If there were a computer programme created to generate the quintessential Sub Pop band it’s a fair bet that it would come up with something like Obits. The Brooklyn based quartet’s third album Beds & Bugs is a rock record that could only really be released on Sub Pop.
Obits are made up of four men who have quite a history within the realms of US independent rock. Guitarist and vocalist Rick Froberg was previously a member of cult acts Pitchfork, Drive Like Jehu and Hot Snakes while guitarist Sohrab Habibion was part of Washington DC post hardcore band Edsel. In short, their pedigree is vast. Beds & Bugs is another well put together ragged rock album that carries on the thrilling sound of 2009’s I Blame You and 2011’s Moody, Standard And Poor.
If anything, the band sound even more fevered here. Opener Taste The Diff is a rollicking piece of garage rock ushered in by a knowingly hearty laugh by Froberg. It’s a track indicative of the band’s spirit and sense of fun. There is nothing of the tortured rock star here; Obits appear to be having the time of their lives.
The music adheres to the time honoured indie rock principals of propulsive aggression and reckless abandon. Fellow Sub Pop legends Mudhoney are an obvious comparison, particularly on the fittingly named dirty, grimy rocker It’s Sick. There are some diverting moments on the album though that suggests a slightly more experimental side to the band.
Besetchet is a cover of a song performed by Orchestra Ethiopia released as part of the Ethiopiques series of recordings. In the hands of Obits, it becomes a brilliantly meandering, ominous surfy garage rumble. Elsewhere, Machines takes things in an interesting direction with its claustrophobic atmosphere and meandering eastern guitar lines. While these tracks are welcome diversions, they are very much anomalous amongst the fevered rockers that dominate. That’s OK though; Obits are very good at what they do.

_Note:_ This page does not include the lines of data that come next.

First-principles data

rhombohedral indium gallium aluminum antimonide InGa2Al2Sb5 [#160] by PBE -> theoretical E_gap (HOMO-LUMO) 0.000 eV
rhombohedral AlB3P2As2 [#160] by LDA -> theoretical E_gap (HOMO-LUMO) 0.157 eV, theoretical widest band gap in the vicinity of the Fermi level 0.216 eV
trigonal Mo2S2SeTe [#156], neutral Se antisite on the Mo site (SeMo) (next to 3 S and 3 Te), 24-atom simulation cell by LDA -> theoretical E_gap (HOMO-LUMO) 0.000 eV
orthorhombic tantalum niobium nitride TaNbN2 [#36], Hf on the Ta site (HfTa), 1-in-8 replacement by r2SCAN -> theoretical E_gap (HOMO-LUMO) 0.000 eV
rutile magnesium fluoride [#136], neutral H interstitial (H_i), 24-atom simulation cell by HSEsol -> theoretical E_gap (HOMO-LUMO) 3.982 eV, M_tot per cell 1 μB, maximum local spin moment 0.364 μB
In2PAs [P1] by PBE -> theoretical E_gap (HOMO-LUMO) 0.000 eV
AgCl [R-3m], Zn substituting for Ag, under -3% of biaxial strain in the (111) plane, 1 in 16 by GFN1-xTB (tight binding) -> theoretical E_gap (HOMO-LUMO) 0.000 eV
trigonal GeSi2 [#156], neutral vacant Ge site (VGe) (next to 4 Ge), 36-atom simulation cell by B3LYP -> theoretical E_gap (HOMO-LUMO) 0.000 eV, M_tot per cell 0.001 μB, maximum local spin moment 0.054 μB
First-principles data

- W2TiRuO8 [Cm]: r2SCAN heat of formation -2.12 eV/atom
- Ga3Al3As5Sb [P3m1], +2% biaxial strain in the (0001) plane: LDA strain energy per atom 8.817 meV atom⁻¹, half-trace of the in-plane stress tensor (compression negative) 2.954 GPa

Froberg’s frenetic, jittery yelps and squeals suggest that he is wired in to Obit’s energised racket. The band are a good match for his hyperactive persona. When everything comes together, it works wonderfully as on the garage groove of Malpractice. When the pace drops slightly, as on the forgettable Receptor, the formula is less successful. The album’s relative drop in quality towards the second half is a minor quibble though. Obits have long since made their point.